Problem description:
Using the article on the expat community in Tokyo, decide whether each statement agrees with it. Answer yes or no for (a), (b) and (c), and quote the words that settle each one.
(a) The Tokyo American Club was founded by American businessmen.
(b) The International House of Japan is a political organization.
(c) The members club in Roppongi Hills Mori Tower is on the 51st floor.

Document segment:
-=-=-=-=-

Expat Community in Tokyo: Meetup Opportunities for Foreigners
Poste date: Monday, December 9, 2019
If you’ve recently moved to Tokyo, you may not have yet gotten the chance to make friends or acquaintances. If you don’t speak Japanese on top of that, this can feel like a daunting task. Or, maybe you’re getting ready to move to Tokyo and are concerned about coming to a new country where you don’t know anyone at all. Expat life in Tokyo can be challenging and lonely without a community of people who speak your native language and who share a common cultural background and context. If this describes you, read on. We have some suggestions on where to go to begin making some connections for your new life in Tokyo through community meet-ups, online forums, and more.
Get Answers about Expat Life in Tokyo through Expat Forums
Online forums are a good place to go to get first-hand answers about questions on life in Japan. These forums can be a place for those getting ready to take on the expat life or those who have been in Tokyo for a lifetime. All manner of individuals frequent online forums and they can be the perfect place to ask and get answers to all the questions you won’t find in a guidebook or a simple search on Google. Below are a couple of good options to check out if you’re looking for a good place to start:
This site has a large network forum of active Tokyo expatriate users along with a number of sub-forums specific to different nationalities (e.g., American Expats in Tokyo forum, British Expats in Tokyo, Canadian Expats in Tokyo, etc.).
TICC (Tokyo International Communication committee) introduces local international social groups and associations in Tokyo.
Meeting Like-Minded Expats through Tokyo Meetup and Craigslist
When you’re ready to make a real-life human connection, you may need more than just online forums to build those relationships. The website Meetup.com can be used as a way for people who share an interest or life circumstance and also live in proximity to one another to easily connect and schedule in person, community meet-ups. There is every variety of meet-up community imaginable and the Network in Tokyo meet-up community is an active one with a number of members and a lot of activities scheduled. This would be a great way to get started in building relationships.
Some other ideas on how to find people and groups to connect with include Tokyo Craigslist or searching for "Tokyo expat" on Facebook. One thing to note with sites like these, exercise a reasonable amount of caution when first meeting up with people. Always meet in public places and bring a friend or two if you can.
The Tokyo American Club and Other Community Organizations
Another alternative to connecting with people online is to visit or join a social club or community organization. These organizations offer the convenience of having facilities of their own and regularly scheduled activities that you can join in without having to worry about trying to coordinate things yourself. Below are a couple of suggestions for expats:
The Tokyo American Club is one of the largest private clubs in Tokyo and is operated in the style of a traditional American private social club. It was founded in 1928 by American businessmen and has more than 3,500 members at present. It offers a comfortable environment for individuals from all nations to meet and socialize.
Established in 1952, the International House of Japan is an independent, non-profit, non-political organization dedicated to promoting international understanding through cultural exchanges among the peoples of Japan and the world.
This is a members club located on the 51st floor of Roppongi Hills Mori Tower. Members are able to relax at this gathering place which can be used for formal business meetings, luncheons and dinners or simply just for a coffee. Exclusive restaurants and bars can be used in the Club and offers frequent member events.

-=-=-=-=-

Provided material:
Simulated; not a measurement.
{"formula": "YBiSiO5", "space_group": "Pbca", "property": "elastic stiffness", "method": {"name": "r²SCAN, from the stresses under strains of about 1% with the atoms relaxed, at 0 K", "program": "dft", "known_error": "In our tests of r²SCAN on semiconductors and insulators without moments, the bulk modulus was typically 6% from the measured one (167 crystals), and the shear modulus 4%, mostly too high (57)."}, "notes": ["The constants are the independent ones, in Voigt's notation, with x along a and y in the plane of a and b.", "The first three moduli are a polycrystal's, as Hill's means of Reuss's and Voigt's bounds, and they give the sound speeds and the Debye temperature. The hydrostatic bulk modulus is a single crystal's, in the limit of zero pressure. The minimum conductivity is Cahill's estimate of what vibrations alone would carry in the same solid fully disordered, at high temperature, and isn't the crystal's.", "An elastically stable crystal can still have unstable vibrations.", "The values leave out spin–orbit coupling.", "The remaining notes are on the crystal's structure and ground state.", "With spin–orbit coupling a gap in r²SCAN is usually too narrow, so it needn't be nearer the real one than the gap without."], "caution": "The crystal's structure or ground state is in some doubt; see the notes after the results.", "values": {"bulk_modulus_GPa": 119, "shear_modulus_GPa": 62.7, "young_modulus_GPa": 160, "poisson_ratio": 0.28, "elastically_stable": true, "elastic_constants_GPa": {"C11": 198, "C12": 75.5, "C13": 79.4, "C22": 187, "C23": 96.6, "C33": 181, "C44": 82.2, "C55": 65.7, "C66": 67.1}, "density_g_per_cm3": 6.31, "hydrostatic_bulk_modulus_GPa": 119, "bulk_modulus_bounds_GPa": [119, 119], "shear_modulus_bounds_GPa": [61.3, 64.0], "universal_anisotropy_index": 0.22, "bulk_over_shear_modulus": 1.9, "young_moduli_along_x_y_z_GPa": [155, 129, 122], "linear_compressibilities_along_x_y_z_per_TPa": [2.88, 2.74, 2.8], "longitudinal_sound_speed_km_per_s": 5.66, "transverse_sound_speed_km_per_s": 3.15, "mean_sound_speed_km_per_s": 3.51, "debye_temperature_K": 440, "minimum_lattice_thermal_conductivity_W_per_m_K": 1.2}, "structure": {"cell": {"a": 5.253, "b": 14.892, "c": 10.925}, "sites": [["Y", "8c", 0.0097, 0.0505, 0.1411], ["Bi", "8c", 0.0426, 0.7399, 0.1455], ["Si", "8c", 0.009, 0.0986, 0.5942], ["O", "8c", 0.0538, 0.1949, 0.6667], ["O", "8c", 0.1226, 0.5246, 0.817], ["O", "8c", 0.1806, 0.6229, 0.0208], ["O", "8c", 0.2092, 0.5685, 0.5436], ["O", "8c", 0.247, 0.1513, 0.2631]], "relaxed_in": "r²SCAN", "starting_structure": "a guess, made by putting other elements into another crystal's structure, and relaxing or resizing it with learned potentials"}, "ground_state": {"method": "r²SCAN", "program": "dft", "energy_above_hull_meV_per_atom": 0, "magnetic_order": "none"}, "notes_on_the_results": {"notes": ["The remaining notes are on the crystal's structure and ground state.", "The ground state's band edges weren't searched for again with spin–orbit coupling, so its gap with that may be too wide.", "Without spin–orbit coupling, a wide gap in r²SCAN of an oxide of Bi is typically within about 10% of the measured edge of absorption."]}, "run_times": {"this_property": ["r²SCAN relaxation in a fixed cell for the elastic constants, 7 runs (64 atoms, 30 k-points): from 64 s (5 steps) to 1.9 min (3 steps) on 16 vCPUs (Intel Xeon), summing to 9.8 min."]}}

-=-=-=-=-

Answer section:
(a) Yes: "It was founded in 1928 by American businessmen"
(b) No: "an independent, non-profit, non-political organization"
(c) Yes: "located on the 51st floor of Roppongi Hills Mori Tower"